The …REF fields indicate which records match which. In the above example, records A, B, C and D would have identical ADDR_REF values. A, B and C would have identical COY_REF values (record A would have its COY_REF field populated with its UNIQUE_REF value) and all of these records would have different INDIV_REF values (all identical to their UNIQUE_REF values).
The image below illustrates this example:
Further Processing
Upon completion of the Multi–Level Matching script, the processed data can either be exported manually using mDesktop’s standard Output functions or it can be exported using another job script, which will need to incorporate the program 'OUTPUT.PRG'.
To manually export the data when the script finishes; return to mDesktop’s main menu. Make sure that the processed table is open in mDesktop, then select Output>Output To File.

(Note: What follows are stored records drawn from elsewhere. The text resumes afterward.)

Calculated properties

Mg4Rh7P6 [Im-3m], (111) surface by r2SCAN -> r²SCAN ΔE_ads(O) 0.08 eV, r2SCAN-calculated adsorption energy E_ads for CO -1.41 eV, difference in adsorption energy (O minus CO) at the r2SCAN level 1.50 eV
Co3Ir [C2/m], (100) surface plane, slab: large by r2SCAN -> r²SCAN ΔE_ads(O) -0.70 eV
Sc13Zr2N16 [I4/mmm], (100) surface plane, slab: large by r2SCAN -> r²SCAN ΔE_ads(O) 0.52 eV
Ni2Au3Zn2Ga [P4/mmm], (001) surface plane, slab: large by r2SCAN -> r²SCAN ΔE_ads(O) 2.03 eV
Mn2Rh2Sb [P4/nmm], (001) surface plane by r2SCAN -> r²SCAN ΔE_ads(O) 1.51 eV, r2SCAN-calculated adsorption energy E_ads for CO -0.70 eV, difference in adsorption energy (O minus CO) at the r2SCAN level 2.21 eV
WMoNi2P4 [P-6m2], (10-14) surface plane by r2SCAN -> r²SCAN ΔE_ads(O) -0.83 eV, r²SCAN adsorption energy difference ΔE_C* − ΔE_O* 2.60 eV
Pd3Se [Cmcm], (112) surface plane by r2SCAN -> r²SCAN ΔE_ads(O) 1.90 eV, r2SCAN-calculated adsorption energy E_ads for OH 0.53 eV, difference in adsorption energy (O minus OH) at the r2SCAN level 1.37 eV
BiCu6O8 [Fm-3m], (110) surface plane, slab: large by r2SCAN -> r²SCAN ΔE_ads(O) 2.73 eV, r2SCAN-calculated adsorption energy E_ads for OOH 3.77 eV, difference in adsorption energy (O minus OOH) at the r2SCAN level -1.05 eV
YHfAg6 [P4mm], (001) surface plane, slab: large by r2SCAN -> r²SCAN ΔE_ads(O) 1.85 eV
FeB-type MnB [Pnma], (210) surface by r2SCAN -> r²SCAN ΔE_ads(O) -1.01 eV
Sc2GeSe [I41/amd], (001) surface plane, slab: large by r2SCAN -> r²SCAN ΔE_ads(O) -0.65 eV
Fe3Rh2Ga [P-3m1], (01-12) surface plane by r2SCAN -> r²SCAN ΔE_ads(O) -1.16 eV
WAlGe [P3212], slab: large by r2SCAN (remark: −1.60 eV on another face) -> r²SCAN ΔE_ads(O) -1.38 eV
Pd2Pt5Hg2Bi4Te2 [R-3m], (0001) surface plane by r2SCAN -> r²SCAN ΔE_ads(O) 1.99 eV, r2SCAN-calculated adsorption energy E_ads for OOH 3.86 eV, difference in adsorption energy (O minus OOH) at the r2SCAN level -1.87 eV
NiCu4C4 [P-3m1], (0001) surface plane, slab: large by r2SCAN -> r²SCAN ΔE_ads(O) 3.50 eV, r2SCAN-calculated adsorption energy E_ads for OOH 5.00 eV, difference in adsorption energy (O minus OOH) at the r2SCAN level -1.50 eV
PdSn2 [Pa-3], (211) surface plane, slab: large by r2SCAN -> r²SCAN ΔE_ads(O) -0.08 eV, r2SCAN-calculated adsorption energy E_ads for CO -0.72 eV, difference in adsorption energy (O minus CO) at the r2SCAN level 0.64 eV
trüstedtite (trinickel tetraselenide), (100) surface plane, slab: large by r2SCAN -> r²SCAN ΔE_ads(O) 1.87 eV, r2SCAN-calculated adsorption energy E_ads for OOH 4.19 eV, difference in adsorption energy (O minus OOH) at the r2SCAN level -2.32 eV
Co2RhPt [P2/m], (001) surface plane, slab: large by r2SCAN -> r²SCAN ΔE_ads(O) 0.37 eV
W2MoN3 [P4mm], (001) surface plane, slab: large by r2SCAN -> r²SCAN ΔE_ads(O) -0.87 eV
NaCu3Ti4O12 [P-1], (011) surface plane by r2SCAN -> r²SCAN ΔE_ads(O) 2.60 eV, r2SCAN-calculated adsorption energy E_ads for OOH 4.23 eV, difference in adsorption energy (O minus OOH) at the r2SCAN level -1.63 eV
Co3NiPt5 [C2], (001) surface plane, slab: large by r2SCAN -> r²SCAN ΔE_ads(O) 0.97 eV
hexagonal Mn3Sn, (10-10) surface plane by r2SCAN -> r²SCAN ΔE_ads(O) -1.58 eV, r²SCAN ΔE_ads(C) 1.73 eV, r²SCAN adsorption energy difference ΔE_C* − ΔE_O* 3.31 eV
Ni43Au14Al2 [P-3], (0001) surface plane by r2SCAN -> r²SCAN ΔE_ads(O) 0.72 eV, r2SCAN-calculated adsorption energy E_ads for OOH 3.14 eV, difference in adsorption energy (O minus OOH) at the r2SCAN level -2.41 eV
NiFe2AsTe2 [P63/mmc], (10-14) surface plane by r2SCAN -> r²SCAN ΔE_ads(O) 0.62 eV, r2SCAN-calculated adsorption energy E_ads for OH 0.01 eV, difference in adsorption energy (O minus OH) at the r2SCAN level 0.61 eV
YPt2B [P6222], slab: large by r2SCAN (remark: −2.45 eV and −2.29 eV on other faces) -> r²SCAN ΔE_ads(O) -2.82 eV
Ti4Pd20AgAu11In4 [P2/m], (001) surface plane by r2SCAN -> r²SCAN ΔE_ads(O) 2.57 eV, r2SCAN-calculated adsorption energy E_ads for OOH 4.42 eV, difference in adsorption energy (O minus OOH) at the r2SCAN level -1.85 eV
Pt2FeAl [P4/mmm], (102) surface plane by r2SCAN -> r²SCAN ΔE_ads(O) -0.27 eV, r²SCAN ΔE_ads(C) 2.70 eV, r²SCAN adsorption energy difference ΔE_C* − ΔE_O* 2.97 eV
ordered Cu2Se2.5S0.5 [Pmmn], (100) surface plane by r2SCAN -> r²SCAN ΔE_ads(O) 1.95 eV, r2SCAN-calculated adsorption energy E_ads for OH 0.66 eV, difference in adsorption energy (O minus OH) at the r2SCAN level 1.29 eV
Ni11Au6Si [P-3], (0001) surface plane by r2SCAN -> r²SCAN ΔE_ads(O) 2.81 eV, r2SCAN-calculated adsorption energy E_ads for OOH 4.36 eV, difference in adsorption energy (O minus OOH) at the r2SCAN level -1.55 eV
Co5Ni2Pt5 [P-1], (001) surface plane, slab: large by r2SCAN -> r²SCAN ΔE_ads(O) 0.69 eV
Ru8B3 [P63/mmc], slab: large by r2SCAN -> r²SCAN ΔE_ads(O) -0.60 eV
Mg4TiPd5 [Cmmm], (010) surface plane, slab: large by r2SCAN -> r²SCAN ΔE_ads(O) -0.31 eV, r2SCAN-calculated adsorption energy E_ads for CO -1.07 eV, difference in adsorption energy (O minus CO) at the r2SCAN level 0.76 eV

To automatically export the processed data using a job script, the additional job script will need to be set up before running the Multi–Level Matching script. The user will need to point to 'OUTPUT.PRG' from within the script and need to edit it to ensure that the correct output format, fields and destination(s) are specified. After setting the Output script up, open the Multi–Level Matching script in the Job Editor and tick the 'Run Another Job After This One' box, in the bottom right–hand corner of the screen. When prompted, select the Output script. Now, when the Multi–Level Matching script finishes the Output script will automatically run.
Adding A Custom Weight
If custom weights need to be added, the "3 ADD IND WEIGHT.PRG" program will need editing. The code required to add a custom weight is already used in the program to add a weight on Individual Name. Therefore, this existing code can be copied and pasted, and then edited to look at the field in which the weight is to be added.

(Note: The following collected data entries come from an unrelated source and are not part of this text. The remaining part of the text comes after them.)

compound	symmetry	system	method	remark	result	lab value
FPTa	Cmmm	-	DFT (r2SCAN)	-	near-Fermi-level density of states (DOS, window half-width ≈ 0.2 eV) 0.373 states/eV per atom	-
CuAlS2 (copper aluminium disulphide)	Amm2	-	DFT (LDA)	-	near-Fermi-level density of states (DOS, window half-width ≈ 0.2 eV) 0.153 states/eV per atom; average electron speed at the Fermi level 9.224 10⁵ m/s	-
Cu7In3	C2	+2% uniaxial strain along [010]	PW91+SOC	-	near-Fermi-level density of states (DOS, window half-width ≈ 0.2 eV) 0.273 states/eV per atom	-
BaS3Ta	P6_3/mmc	lattice parameters set to BaTiS3 values	DFT (LDA)	-	near-Fermi-level density of states (DOS, window half-width ≈ 0.2 eV) 0.291 states/eV per atom	-
AlBTi3	Pm-3m	uniaxial [110] strain of -3.6%, laterally clamped	WC	-	near-Fermi-level density of states (DOS, window half-width ≈ 0.2 eV) 0.596 states/eV per atom	-
ordered CoSi0.5Ge0.5	Pmc2_1	-	DFT (PBEsol)	-	near-Fermi-level density of states (DOS, window half-width ≈ 0.2 eV) 0.691 states/eV per atom	-
orthorhombic NiGe	Pnma	-	DFT (r2SCAN)	-	near-Fermi-level density of states (DOS, window half-width ≈ 0.2 eV) 0.277 states/eV per atom	-
rhombohedral elemental antimony	R-3m	under 4.5 GPa	DFT (PBEsol)	doubtful	near-Fermi-level density of states (DOS, window half-width ≈ 0.2 eV) 0.176 states/eV per atom	-
MnOsSn	P6_3/mmc	-	DFT (r2SCAN)	-	near-Fermi-level density of states (DOS, window half-width ≈ 0.2 eV) 0.533 states/eV per atom; spin polarisation near the Fermi level 33.47 %; largest local magnetic moment (spin contribution) 3.743 μ_B	-
ordered Ga2S1.5Te1.5	Immm	under 2 GPa	PBE+D3(BJ)	-	near-Fermi-level density of states (DOS, window half-width ≈ 0.2 eV) 0.368 states/eV per atom	-
Al2CoRu	Fm-3m	under uniaxial strain of -1.6% in the [111] direction	DFT (PBEsol)	-	near-Fermi-level density of states (DOS, window half-width ≈ 0.2 eV) 0.512 states/eV per atom; average electron speed at the Fermi level 4.666 10⁵ m/s; E(ε) − E(0) 3.420 meV/atom; uniaxial stress σ (positive in tension) -5.638 GPa	-
ILa2Ni2	P-6m2	-	LAK	-	near-Fermi-level density of states (DOS, window half-width ≈ 0.2 eV) 0.895 states/eV per atom	-
ordered W0.5Mo0.5	Cmmm	-	DFT (LDA)	-	near-Fermi-level density of states (DOS, window half-width ≈ 0.2 eV) 0.546 states/eV per atom; average electron speed at the Fermi level 7.947 10⁵ m/s; relative energy E_rel (reference: P21/m structure) -0.39 meV/atom	-
half-Heusler CoNbSb	-	ε_biax = +0.8% in the (001) plane	DFT (r2SCAN)	doubtful: the average over energy may be far from the value at the Fermi level itself, and can even change the other way	near-Fermi-level density of states (DOS, window half-width ≈ 0.2 eV) 1.450 states/eV per atom	-
C2Co6PtRu	P4/mmm	-	DFT (PBEsol)	-	near-Fermi-level density of states (DOS, window half-width ≈ 0.2 eV) 1.357 states/eV per atom; spin polarisation near the Fermi level -18.64 %	-
D022 titanium trialuminide	-	-	DFT (PBE)	-	near-Fermi-level density of states (DOS, window half-width ≈ 0.2 eV) 0.448 states/eV per atom; average electron speed at the Fermi level 4.534 10⁵ m/s	-
Hg2Th	P6_3/mmc	(10-10)-plane biaxial strain: -3.6%, cell clamped out of plane	DFT (PBEsol)	-	near-Fermi-level density of states (DOS, window half-width ≈ 0.2 eV) 0.648 states/eV per atom; E(ε) − E(0) 43.27 meV/atom; mean in-plane stress σ_∥ (positive = tensile) -8.260 GPa	-
Ni2Si4TiW	P2/m	under 4 GPa	DFT (PBE)	-	near-Fermi-level density of states (DOS, window half-width ≈ 0.2 eV) 0.462 states/eV per atom	-
Co2GePd2Si	P3m1	uniaxial [0001] strain of -2.25%, laterally clamped	DFT (PBEsol)	-	near-Fermi-level density of states (DOS, window half-width ≈ 0.2 eV) 0.658 states/eV per atom; E(ε) − E(0) 4.005 meV/atom; uniaxial stress σ (positive in tension) -4.446 GPa	-
ordered NiGe0.25Si0.75	R3	ε_biax = -1% in the (0001) plane	DFT (PBE)	-	near-Fermi-level density of states (DOS, window half-width ≈ 0.2 eV) 0.378 states/eV per atom; E(ε) − E(0) 1.919 meV/atom; mean in-plane stress σ_∥ (positive = tensile) -2.537 GPa	-
cubic BaBiO3	Fm-3m	-	DFT (PBEsol)	-	near-Fermi-level density of states (DOS, window half-width ≈ 0.2 eV) 0.102 states/eV per atom	-
FeP	F-43m	-	DFT (PBE)	-	near-Fermi-level density of states (DOS, window half-width ≈ 0.2 eV) 0.725 states/eV per atom; average electron speed at the Fermi level 3.692 10⁵ m/s	-
NiSi6Ti2	Immm	-	DFT (PBEsol)	-	near-Fermi-level density of states (DOS, window half-width ≈ 0.2 eV) 0.572 states/eV per atom	-
ordered Ta0.25Nb0.75N	C2/m	under 2.5 GPa	DFT (PBEsol)	-	near-Fermi-level density of states (DOS, window half-width ≈ 0.2 eV) 0.423 states/eV per atom	-
InSc2	P6_3/mmc	lattice parameters set to Y2In values	DFT (PBE)	-	near-Fermi-level density of states (DOS, window half-width ≈ 0.2 eV) 1.476 states/eV per atom	-
Co2LiSn	Fm-3m	lattice parameters set to LiPd2Sn values	DFT (PBEsol)	doubtful: the average over energy may be far from the value at the Fermi level itself, and can even change the other way	near-Fermi-level density of states (DOS, window half-width ≈ 0.2 eV) 1.209 states/eV per atom	-
AuCuSn8	C222	under uniaxial strain of +2% in the [100] direction	DFT (PBEsol)	doubtful	near-Fermi-level density of states (DOS, window half-width ≈ 0.2 eV) 0.470 states/eV per atom	-
NiSi2 (nickel disilicide)	Fm-3m	under 12 GPa	DFT (PBEsol)	-	near-Fermi-level density of states (DOS, window half-width ≈ 0.2 eV) 0.289 states/eV per atom; average electron speed at the Fermi level 6.154 10⁵ m/s	-
GaInLiPt	F-43m	lattice parameters set to LiPtAgGa values	DFT (LDA)	-	near-Fermi-level density of states (DOS, window half-width ≈ 0.2 eV) 0.239 states/eV per atom; average electron speed at the Fermi level 10.49 10⁵ m/s	-
Co2La2O3Se2	I4/mmm	magnetic ordering: ferromagnetic	DFT (r2SCAN)	-	near-Fermi-level density of states (DOS, window half-width ≈ 0.2 eV) 0.222 states/eV per atom; spin polarisation near the Fermi level -94.90 %; largest local magnetic moment (spin contribution) 2.508 μ_B	Co2La2O3Se2 (I4/mmm): ordered moment 3.53 μB (for Co, neutron powder diffraction)
Co3Cu2	P3m1	ε_biax = -2% in the (0001) plane	DFT (PBE)	-	near-Fermi-level density of states (DOS, window half-width ≈ 0.2 eV) 0.805 states/eV per atom; spin polarisation near the Fermi level -59.16 %; largest local magnetic moment (spin contribution) 1.614 μ_B; mean in-plane stress σ_∥ (positive = tensile) -8.905 GPa	-
AgCu2Au	P3m1	-	DFT (LDA)	-	near-Fermi-level density of states (DOS, window half-width ≈ 0.2 eV) 0.279 states/eV per atom; average electron speed at the Fermi level 11.71 10⁵ m/s	-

An example of the code required, if a weight on Email were to be added is as follows:
SELECT WEIGHTS
GO TOP
REPLACE EMAIL WITH 60
SKIP 1
REPLACE EMAIL NAME WITH 40
SKIP 1
REPLACE EMAIL NAME WITH 25
SKIP 1
REPLACE EMAIL NAME WITH 15
SKIP 1
REPLACE EMAIL NAME WITH 25
SKIP 1
REPLACE EMAIL NAME WITH 0
SKIP 1
REPLACE EMAIL NAME WITH 1
SKIP 1
This code should be inserted between the following existing lines of code:
#ENDIF
DO UseTable WITH "PARAMS", "P", "", 1
Adjusting the Minimum Score to Report
To adjust the minimum score to report, from within the Job Editor screen double-click on the 'Options' cell of row 6 (where the 'Match Keys' cell is set to 'Change'), then when prompted; set the 'Setup Option' drop-down to 'Change' and click on 'Continue'. The main options for this row will now be displayed.
From within the 'Matching' tab of the options, set the 'Minimum Score to Report' setting to the desired score. Please note; this is set to 50 by default, to ensure that the Address level matches are found as well as the business and individual level matches.